Africa has been labelled the world’s most corrupt region because multinational internal mispricing makes up 60% of capital outflow, with corporations declaring profits in tax havens, as opposed to the country of performance. Corporations declare about 40% of their profits in African countries where they operate and siphon the rest into their save havens accounts in order to avoid paying tax which could be used to eradicate poverty. And this is not the end of the corruption and the day light robbery story.

We know how Elf operated as an arm of the French state supporting dictators, looting the resources and establishing flush fund which was used to bribe African leaders so they will look the other way while Elf loot Africa’s oil and gas.

Nicholas Shaxson, author of Poisoned Wells, wrote of the subject: “Magistrates discovered the money from Elf’s African operations supplied bribes to support French commercial, military and diplomatic goals around the world. In exchange, French troops protected compliant African dictators.” This explains why there are so many corrupt dictators in French-Speaking Africa than anywhere in Africa. Omar Bongo, Eyadema, Mobutu, Lansana Conte, Felix Houphouet-Boigny, Blaise Campore, Sassou Nguesso and Iddriss Deby are some of the compliant leaders who were or have been protected by France.

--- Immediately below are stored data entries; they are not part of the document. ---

First-principles data

Formula & Space group & experiment & Theory & Result \\
\hline
B2 ScIr & #221 & - & DFT-r2SCAN & density 11.88 g/cm^3; cohesive energy 6.70 eV/atom; DOS at EF 0.186 per eV per atom \\
α-lithium boronitride & - & Li3BN2 (α, tetragonal, P42212): density = 1.75 g/cm³ (experimental density) & r2SCAN+rVV10 & density 1.80 g/cm^3; formation energy ΔEcp relative to the most competing phases -201 meV/atom; cohesive energy 4.44 eV/atom \\
LiMgGa & #189 & - & DFT-PBEsol & density 3.19 g/cm^3; DOS at EF 0.28 per eV per atom \\
ReAlSi & #107 & - & DFT-r2SCAN & density 9.92 g/cm^3; formation energy ΔEcp relative to the most competing phases 14 meV/atom; cohesive energy 5.78 eV/atom \\
CsAgZnS2 & Cmme & - & r2SCAN+rVV10 & density 4.79 g/cm^3; formation energy ΔEcp relative to the most competing phases -10 meV/atom; cohesive energy 3.29 eV/atom \\
PtRhSBr5 & P-1 & - & r2SCAN+rVV10 & density 6.02 g/cm^3 \\
NaHfRuH₆ & #82 & - & DFT-r2SCAN & density 6.85 g/cm^3; formation energy ΔEcp relative to the most competing phases 61 meV/atom; cohesive energy 3.38 eV/atom; DOS at EF 0.35 per eV per atom \\
LiIrS₂ & #227 & - & DFT-r2SCAN & density 6.73 g/cm^3; formation energy ΔEcp relative to the most competing phases 64 meV/atom; cohesive energy 4.48 eV/atom \\
LiMg₂In & #225 & - & DFT-r2SCAN & density 3.43 g/cm^3; formation energy ΔEcp relative to the most competing phases -3 meV/atom; cohesive energy 2.05 eV/atom; DOS at EF 0.27 per eV per atom \\
Li₂PtAu & #44 & - & DFT-r2SCAN & density 11.62 g/cm^3; formation energy ΔEcp relative to the most competing phases 88 meV/atom; DOS at EF 0.22 per eV per atom \\
Y2O2Se & P-3m1 & - & DFT-r2SCAN & density 5.54 g/cm^3; formation energy ΔEcp relative to the most competing phases -86 meV/atom; cohesive energy 6.70 eV/atom \\
BaNdO(BO3) & Amm2 & - & DFT-r2SCAN & density 5.53 g/cm^3; formation energy ΔEcp relative to the most competing phases 0 meV/atom \\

And what happened to the non-compliant African leaders? Your guess is mine. Please find time to read more about Bob Denard, a French who made a career as a mercenary overthrowing African leaders. French author Jean Guisner says: “Denard did nothing that was contrary to French interests - and he allegedly acted in close cooperation with French Intelligence Services”.

In the Elf corruption case Andre Tarallo the real boss of Elf-Afrique' “Told the court in June 2003 that annual cash transfers totalling about £10m were made to Omar Bongo, Gabon's president, while other huge sums were paid to leaders in Angola, Cameroon and Congo-Brazzaville. The multi-million dollar payments were partly paid to ensure the African leaders' continued allegiance to France. In return for protection and sweeteners from Elf's coffers, France used Gabon as a base for military and espionage activities in West Africa”. Source: Guardian, Nov. 2003.

The real deal is that Elf, Shell BP and their counterparts in Europe and America pay bribes to African leaders to induce them to look the other way while they plunder the resources. Ask any Gabonese or Congolese whether they have benefited from the oil and diamonds and the answer will be a big no. What is so tragic is that the people know they have oil, diamonds and see these companies processing them everyday yet do not know where it goes, who buys them and where the proceeds go.

In UK former Prime Minister Tony Blair was accused of selling a device with an ageing technology to Tanzania. “The UK sold a useless air traffic control system to Tanzania in 2001 in a scandalous and squalid deal, the House of Commons was told.” Clare Short an MP said, “The deal was useless and hostile to the interests of Tanzania”. She said, “Barclays Bank had colluded with the government by loaning Tanzania the money, but lying to the World Bank about the type and size of the loan.” Ms Short said “Tanzania could have paid much less for the same equipment which cost them £28m”. Shadow international development secretary Andrew Mitchell said “BAE had used ageing technology and said the system was not adequate and too expensive.” Source: BBCNEWS, Wednesday, 31 January 2007.

And it all happened after they had bought Tanzania officials to look the other way while a device with an ageing technology was sold to the country. BAE colluded with Tony Blair and Barclays Bank to sell a useless commodity at exorbitant price to Tanzania. This is nothing but a continuation of the contempt and impunity in which Europeans have treated Africa before, during and after colonialism. BAE is indirectly saying that Africans do not deserve the latest technology even if they pay cat throat price. It is also a message to Africans that they must develop their own technology and not rely on the generosity of others.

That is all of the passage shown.